I listened to the mom’s excuses and said calmly, “I totally understand. And it is unfortunate that there were extenuating circumstances, but I am bound by my word. I said I would do this and I have to follow through with them not playing for a full week.”

Again I heard the excuses and even a bit of a blame game starting, “Well, she was just lying down when Emily arrived and wanted to play. I really should have just said ‘no’.”

Yeah, you should have. You know how your child behaves when sleep-deprived and instead of sending my kiddo back you went ahead and told her she could play because you didn’t want to deal with the screaming and crying fit she would throw when she didn’t get her way. It isn’t as if she isn’t predictable in this.

Again I said, “I totally understand. But I have to keep my word, otherwise, it isn’t worth much, is it?”

I could practically hear the steam come over the phone line, “Well, I think that one week is way too long for children as young as this.”

I kept my cool, and said, “I think that there are also some ‘behaviors’ that have been coming back home that we (husband and I) need to deal with, and that a week apart might help with that.”

In other words, I’m so not cool with how my child acts towards us (disrespect, whining, demanding, arguing, and yes, crying at the drop of a hat) after coming back from playing in their house. It doesn’t work, I’ve often said to her, “Really? You’re going to [insert bad behavior here]? And when has that ever worked for you?”

She quickly abandons the behavior, but it is still a pain the patoot.

I promise you, you will not ‘break [your] child’s spirit’ by expecting them to be polite, respectful, or wait their turn in a discussion. You will not turn your child into a mamsy pamsy suck up by encouraging a sense of fair play, honor, sacrifice or empathy. You will not find a leader in a bully. You will however, ruin them forever by excusing their behavior, not following through on what you say you will do, and ignoring a problem or not nipping it in the bud when they are young enough to learn that more is expected.

I realized too that I have been remiss. All too often, the girls play over there, not over here. I told Emily during the week we had off from playing that when we resumed playing it would be different. “I want to see more of you two playing over here.” Then I can see when problems are developing and hopefully nip them in the bud before they get started.


The week came and went, and the girls were very happy to see each other. They ended up playing over at our house for most of the time, several hours, and around 2:30 Emily’s friend started getting cranky and whiny. Time to end the play date, someone was overdue for a nap! I kindly but firmly informed them that it was time for the play date to end and to please clean up the Play-Doh they had been playing with.

I could see the gears turning in that little girl’s head. For a moment she just sat there, unmoving, wondering if she could get away with a) not cleaning up, or b) crying and wailing.
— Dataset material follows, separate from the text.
When PbGe in F-43m is calculated with PET-OMat-S (machine-learned potential), the shear modulus (Hill average) is 22.12 GPa, the Young's modulus (Hill average) is 54.05 GPa, the elastic constant C11 is 54.80 GPa, the elastic constant C12 is 21.16 GPa and the elastic constant C44 is 26.57 GPa. We ran PET-OMat-S (machine-learned potential) on CoMnSb<sub>4</sub> in P2/m and found that its lowest optical phonon at the zone centre (negative if imaginary) is 76.68 cm⁻¹. When GaInNAs in R3m is calculated with PBE+D3, the density of states within about 0.2 eV of the Fermi level is 0.325 states/eV per atom. We ran DFT (PBEsol) on Mn6RuPd in P-6m2 and found that its density of states within about 0.2 eV of the Fermi level is 1.091 states/eV per atom. We ran DFT (PBEsol) on Zn2HfSnO6 in P2_1/c and found that its lattice constant a is 5.306 Å, its lattice constant b is 5.353 Å, its lattice constant c is 9.434 Å, its density is 7.834 g/cm³, its mean distance to the nearest neighbour is 2.020 Å and its β of the conventional cell is 124.0 °. We ran DFT (PBEsol) on a sheet of Bi5SbSe9 and found that its electron affinity is 5.06 eV. We ran AM05 on Ag<sub>3</sub>Ta in Pm-3m (ε_[111] = -1.5%, uniaxial) and found that its calculated band gap is 0.00 eV. We ran DFT (PBE) on Zn<sub>5</sub>CdO<sub>6</sub> in Pmm2 (biaxial ε<sub>∥</sub> = +2.4%, (001) plane) (remark: doubtful: the gap is so narrow that the bands may be inverted) and found that its hole mass (harmonic mean over directions) is 0.200 m_e. We ran DFT-LDA on SnRu<sub>2</sub>PbO<sub>6</sub> in P4/mmm (remark: doubtful: the cell isn't fully relaxed) and found that its density of states at the Fermi level is 0.944 states/eV per atom, its spin polarisation near the Fermi level is 3.33 % and its largest spin moment on one atom is 0.376 μB. We ran DFT (PBE) on CdBi<sub>2</sub>S<sub>4</sub> in I-42d and found that its volume is 27.1 Å³ per atom. Measurements on Cu (Fm-3m) find a volume of 11.60 Å³/atom (diffraction). When Cu is calculated with r2SCAN meta-GGA, the volume is 11.4 Å³ per atom. When SnBaCO in P3m1 (cell parameters taken from PbSnCO) is calculated with rev-vdW-DF2, the mean distance to the nearest neighbour is 2.208 Å and the mean distance from the Ba site to its 3 nearest neighbours is 2.395 Å. We ran DFT (PBE) on AlAgSeTe in Cc (biaxial ε<sub>∥</sub> = -2.4%, (001) plane) and found that its lattice constant a is 8.583 Å, its lattice constant b is 8.589 Å, its lattice constant c is 7.298 Å, its density is 5.106 g/cm³, its mean distance to the nearest neighbour is 2.540 Å and its shortest distance from Ag to its first shell of neighbours is 2.663 Å. When ScGaN2 in R-3m is calculated with DFT (PBE), the volume is 10.7 Å³ per atom. When SnCuIn<sub>2</sub> in P3m1 is calculated with PET-OMat-S (machine-learned potential) (remark: doubtful: it relaxed to a cell whose proportions differ from the given one's by over 8%), the volume is 23.7 Å³ per atom. We ran DFT (PBE) on GeSi3O8 in C2/m (-0.5% biaxial strain in the (100) plane) and found that its lattice constant a is 8.616 Å, its lattice constant b is 5.472 Å, its lattice constant c is 4.278 Å, its density is 4.691 g/cm³, its mean distance to the nearest neighbour is 1.783 Å and its shortest distance from O to its first shell of neighbours is 1.767 Å. We ran rev-vdW-DF2 on InGaScSb3 in I4mm (remark: doubtful: it includes the strain energy of another functional's geometry) and found that its formation energy is -0.25 eV per atom. In the lab, KCdCl3 (Pnma) shows a formation enthalpy of -844.7 kJ/mol (298 K, quoted from Glushko's handbook). When KCdCl3 in Pm-3m is calculated with DFT (PBE), the formation energy is -1.43 eV per atom. We ran Stillinger-Weber (force field) on Zn<sub>2</sub>SeTe in Pm (-2.25% biaxial strain in (001), no Poisson relaxation) and found that its energy relative to the unstrained cell is 15.44 meV/atom and its mean in-plane stress, positive in tension is -4.543 GPa. We ran LAK on YHf2Zr in P-6m2 (at 1 GPa) and found that its volume is 25.7 Å³ per atom. We ran DFT (PBE) on HgCo<sub>2</sub>Ti in Fm-3m (cell parameters taken from TiCo<sub>2</sub>Sn) and found that its mean Fermi velocity is 2.712 10⁵ m/s and its largest spin moment on one atom is 0.000 μB. When YTaP2Cl2 in P-6m2 (on the lattice of ScTaP2Cl2) is calculated with r2SCAN+D3(BJ), the density of states within about 0.2 eV of the Fermi level is 0.627 states/eV per atom. We ran HSE06 hybrid DFT on Li<sub>2</sub>GeMoO<sub>6</sub> in R-3 and found that its calculated smallest direct gap is 3.843 eV. We ran PBE+D3(BJ) on ZrSnS4 in P-3m1 and found that its formation energy is -1.11 eV per atom.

I stated again that it was time to clean up, and that she needed to help since she had helped make the mess. No argument, no complaining, and along with regular encouragement from me, “Oh the two of you are doing so well at cleaning up, thank you!” the Play-Doh was all neatly put away.

Emily’s little friend then began to cry, “Do I have to go now? I don’t want to go now!”

I calmly reminded her, “So and so, crying does not work with me. You will not get your way, and you will only succeed in annoying me if you continue. I know you will miss Emily, but you two will get to play tomorrow.”

“Tomorrow? When?”

“Well, let’s see. After Storytime and before her sign language class. So…between 11am and 1pm tomorrow.”

“Oh,” her tears vanished, “Okay.”

Shoes on, escort in place, the girl was fine until she had an overly sympathetic audience (her mother), at which point she started crying again.

And while my tactics might sound harsh, I have to say in my defense that I have watched this child turn on and off the waterworks anytime she wants something. It is less a matter of maturity level and more a case of emotional warfare in my estimation. And while I am not mean, I am quite matter-of-fact when dealing with her. And surprisingly, it seems to work quite well!